WHAT YOU NEED TO DO ▸
Give back exactly the lines of the material below, starting with the line with "According to r2SCAN, the asymmetric 33.6°" and going on through the line with "According to r2SCAN, the asymmetric 22.6°".

DATA FOR ANALYSIS ▸
__________________________________________________

Simulation summary

At the PBEsol level, the Σ33 (225)[1-10] symmetric tilt grain boundary in fcc Ag (remark: the same calculation in r2SCAN missed its lab check; a lower structure may exist; may depend on the cell's size) shows a specific grain boundary energy of 0.462 J/m^2.
According to RPBE, the (120) twin boundary in MnP-type NiSi (remark: not checked against measurements) has a specific grain boundary energy of 1.032 J/m^2.
According to PBEsol, the Al (FCC) Sigma 13 (320) STGB with tilt axis [001] (remark: the same calculation in r2SCAN missed its lab check) has a specific grain boundary energy of 0.494 J/m^2.
According to r2SCAN, the asymmetric 33.6° grain boundary (-2 -13 5)/(-3 -3 2) (Σ33) in bcc Mo (remark: not checked against measurements) has an interfacial energy of the grain boundary of 2.08 J/m^2.
According to r2SCAN, the asymmetric 22.6° grain boundary (13 -11 3)/(7 13 -9) (Σ13) in fluorite NiSi2 (remark: not checked against measurements) has an interfacial energy of the grain boundary of 1 J/m^2.
According to RPBE, the Σ51 (551)[1-10] symmetric tilt grain boundary in CsCl-type IrAl (remark: not checked against measurements) has a specific grain boundary energy of 1.126 J/m^2.
According to r2SCAN, the Σ7 (21-30)[0001] symmetric tilt grain boundary in hcp Zr (remark: this method missed its lab check; r2SCAN puts another bulk phase lower; a lower structure may exist; may depend on the cell's size) has a specific grain boundary energy of 0.507 J/m^2 and a GB excess volume per unit area of 0.02 Å.
According to PBEsol, the Σ57 (445)[1-10] symmetric tilt grain boundary in CsCl-type RuAl (remark: not checked against measurements) has a specific grain boundary energy of 1.632 J/m^2.
According to r2SCAN, the (43$\bar{7}$3) twin grain boundary in hcp ruthenium (remark: this method missed its lab check; a lower structure may exist) has an interfacial energy of the grain boundary of 2.023 J/m^2 and an excess volume per area, ΔV/A of 0.23 Å.
According to PBEsol, the Σ5 (310)[001] symmetric tilt grain boundary in diamond-cubic Ge (remark: not checked against measurements) has a specific grain boundary energy of 0.260 J/m^2.
According to RPBE, the Σ5 (001) twist grain boundary in CsCl-type NiAl (remark: not checked against measurements) has a specific grain boundary energy of 0.990 J/m^2.
At the r2SCAN level, the Σ93 (825)[11-2] symmetric tilt grain boundary in fcc Rh (remark: this method missed its lab check) shows an interfacial energy of the grain boundary of 1.564 J/m^2 and an excess volume per area, ΔV/A of 0.32 Å.
At the PBEsol level, the Σ29 (423)[11-2] symmetric tilt grain boundary in L12 Al3Sc (remark: not checked against measurements) shows a specific grain boundary energy of 1.025 J/m^2.
According to r2SCAN, the Σ5 (430)/(100)[001] asymmetric tilt grain boundary in fcc Au (remark: this method missed its lab check) has an interfacial energy of the grain boundary of 0.388 J/m^2 and an excess volume per area, ΔV/A of 0.38 Å.
According to r2SCAN, the (113)/[1$\bar{1}$0] STGB in C11b WSi$_2$ (remark: not checked against measurements) has an interfacial energy of the grain boundary of 2.136 J/m^2 and an excess volume per area, ΔV/A of 0.48 Å.
At the r2SCAN level, the C54-TiSi$_2$ grain boundary (asymmetric, ($\bar{1}$ 1 $\bar{5}$)/(2 $\bar{1}$ 4), 31° misorientation) (with a the shortest axis and c the longest) (remark: not checked against measurements) shows an interfacial energy of the grain boundary of 1.53 J/m^2.
According to HSE06, the Σ19 (532)[-111] symmetric tilt grain boundary in diamond-cubic Si (remark: not checked against measurements) has a specific grain boundary energy of 0.875 J/m^2.
At the r2SCAN level, the (22$\bar{4}$1)[1$\bar{1}$00] symmetric tilt grain boundary of hcp Re (remark: this method missed its lab check; a lower structure may exist) shows an interfacial energy of the grain boundary of 1.656 J/m^2 and an excess volume per area, ΔV/A of 0.21 Å.
At the RPBE level, the Σ5 (001) twist grain boundary in rock-salt ZrN (remark: not checked against measurements) shows a specific grain boundary energy of 1.879 J/m^2.
According to PBEsol, the Σ9 (771)/(-5-57)[1-10] asymmetric tilt grain boundary in diamond-cubic C (remark: not checked against measurements; a lower structure may exist) has a specific grain boundary energy of 2.778 J/m^2.
According to HSE06, the ($\bar{1}$01) twin interface in monoclinic ZrO$_2$ (remark: not checked against measurements) has a specific grain boundary energy of 0.682 J/m^2.
According to PBEsol, the Σ25 (430)[001] symmetric tilt grain boundary in rock-salt TiN (remark: not checked against measurements) has a specific grain boundary energy of 1.996 J/m^2.
According to PBEsol, the Σ9 (11 11 $\bar{1}$)/($\bar{1}$$\bar{1}$1) asymmetric tilt CSL boundary about the [1$\bar{1}$0] axis in fcc Ir (remark: the same calculation in r2SCAN missed its lab check) has a specific grain boundary energy of 1.633 J/m^2.
At the RPBE level, the Σ21 (541)[-111] symmetric tilt grain boundary in bcc Fe (remark: the same calculation in r2SCAN missed its lab check) shows a specific grain boundary energy of 1.400 J/m^2.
DFT results

[r2SCAN+U] MnV2O5 (space group Cmcm): formation enthalpy = -2.38 eV atom⁻¹
[DFT-r2SCAN] GaCoMnV (space group P-43m): net magnetization = 0.01 Bohr magnetons per atom; vs measured: GaCoMnV (alloy, Fm-3m): saturation moment per atom 0.0925 μB (5 K, magnetization)
[r2SCANh] AlCdSbTe (space group R3m), NM calculation: formation enthalpy = -0.25 eV atom⁻¹
[a photodiode's simulation (drift-diffusion, with HSE06's gap and carriers and r2SCAN's spectrum)] Bi3YO6 (space group R-3) (remark: for evenly absorbed light, since the calculation absorbs none): J_sat = 811.8 A/cm²
[r2SCAN, from the optical spectrum] NbTeSe (space group P3m1): Drude plasma frequency = 1.37 eV
[r2SCANh, of the electrons alone, at long wavelengths] In2Ce2Ba4O11 (space group Pm): optical anisotropy Δn = 0.052, optical index n = 2.057
[linear response in r2SCAN] Hf2ZrO (space group Cc): λep = 0.20
[DFT-r2SCAN] Ga2ZnPtSr2 (space group Cm), NM calculation: ρ_calc = 6.73 g/cm³, atomization energy per atom = 3.36 eV atom⁻¹, density of states at the Fermi energy = 0.597 per eV per atom
[DFT-r2SCAN] BaAs3 (space group C2/m): ρ_calc = 5.36 g/cm³, energy above the convex hull of competing phases = -19 meV per atom, atomization energy per atom = 3.44 eV atom⁻¹, density of states at the Fermi energy = 0.04 per eV per atom
[DFT-r2SCAN] Ti3AlO (space group Cmcm): imaginary part of the interband dielectric function averaged over 800–2500 nm = 33.5, volume-normalized absorption cross-section of a small spherical particle in water, averaged over λ = 700–1350 nm = 5.8 μm² per μm³, volume-normalized absorption cross-section of a small spherical particle in water, averaged over λ = 400–700 nm = 14.8 μm² per μm³
[r2SCAN+rVV10] Cs4Re6S13 (space group C2/c): formation enthalpy = -0.93 eV atom⁻¹
[DFT-r2SCAN] Fe4Si (space group I4/m): volume = 11.6 Å³/atom
[DFT-r2SCAN] V2Ho2C3(001) surface (space group C2/m): surface energy = 1.63 J/m^2
[perturbation theory (r2SCAN)] SnCa3F2 (space group Cmcm): high-frequency dielectric constant used as input to AMSET = 9.1
[harmonic phonons in HSE06 (with PBEsol+U's Born charges)] V4O7 (tetravanadium heptoxide) (space group P-1): average phonon frequency (HSE06) = 405 cm⁻¹, HSE06 zero-point energy = 75.3 meV per atom, HSE06 frequency of the lowest cell-doubling zone-boundary mode (imaginary modes shown as negative) = 107 cm⁻¹, maximum phonon frequency (HSE06) = 861 cm⁻¹, HSE06-calculated single-axis √⟨u²⟩ of O at T = 0 K = 0.0521 angstrom, average O force constant calculated with the HSE06 hybrid functional = 225 N/m
[r2SCAN+rVV10] Be2ZnS3 (space group Fdd2): ρ_calc = 3.13 g/cm³, energy above the convex hull of competing phases = 17 meV per atom, atomization energy per atom = 4.25 eV atom⁻¹
[Boltzmann equation in r2SCAN, with Ho's mass set to 24.3] Ho2MgTiO6 (space group P21/c), temperature: 300, mass of: Ho, mass: 24.3: average lattice thermal conductivity at 300 K (BTE, r2SCAN) with the atomic mass of one element changed = 6.86 W/(m K), maximum directional κL at 300 K from the r2SCAN phonon Boltzmann transport equation with one element's mass modified = 7.03 W/(m K), smallest principal component of the lattice thermal conductivity tensor at 300 K from the Boltzmann transport equation with r²SCAN and a modified mass for one element = 6.68 W/(m K), lattice thermal conductivity anisotropy κ_max/κ_min at 300 K with one element's mass changed (BTE, r2SCAN) = 1.05, isotopically pure average lattice thermal conductivity at 300 K (r2SCAN, BTE, one element's mass changed) = 6.89 W/(m K), mean fractional linewidth ⟨Γ/ω⟩ at T = 300 K from the phonon BTE (r2SCAN, one element assigned a different mass) = 1.97 %
[DFT-HSE06] Rb4MgF6 (space group R-3c): theoretical E_gap = 7.85 eV
[DFT-HSE06] roquesite (copper indium disulfide): theoretical E_gap = 1.20 eV; vs measured: band gap 1.5 eV (chalcopyrite)
[DFT-r2SCAN] AlPd2Y2 (space group C2/c): volume = 20.9 Å³/atom
[DFT-r2SCAN] perovskite VTmO3: formation enthalpy = -3.36 eV atom⁻¹
[PBEsol with the coupling to phonons] La3OsSi2 (space group Pnma): Sommerfeld constant γ = 28.55 mJ/(mol K²)
[r2SCAN+U] Ti4FeBiPb4O15 (space group Cmm2): max. atomic moment = 3.77 Bohr magnetons, spontaneous magnetization = 0.00 T, energy gain of the FM state over the most stable alternative spin configuration = -19 meV per magnetic atom
[r2SCAN0] Mg2SiO4 (dimagnesium silicate) (space group Cmc2_1) (remark: without LO-TO splitting): top zone-centre optical mode = 933 cm⁻¹; vs measured: Mg2SiO4 (spinel, Fd-3m): highest zone-centre phonon 837 cm⁻¹ (powder, micro-Raman)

__________________________________________________

REPLY TO THE TASK ▸
According to r2SCAN, the asymmetric 33.6° grain boundary (-2 -13 5)/(-3 -3 2) (Σ33) in bcc Mo (remark: not checked against measurements) has an interfacial energy of the grain boundary of 2.08 J/m^2.
According to r2SCAN, the asymmetric 22.6° grain boundary (13 -11 3)/(7 13 -9) (Σ13) in fluorite NiSi2 (remark: not checked against measurements) has an interfacial energy of the grain boundary of 1 J/m^2.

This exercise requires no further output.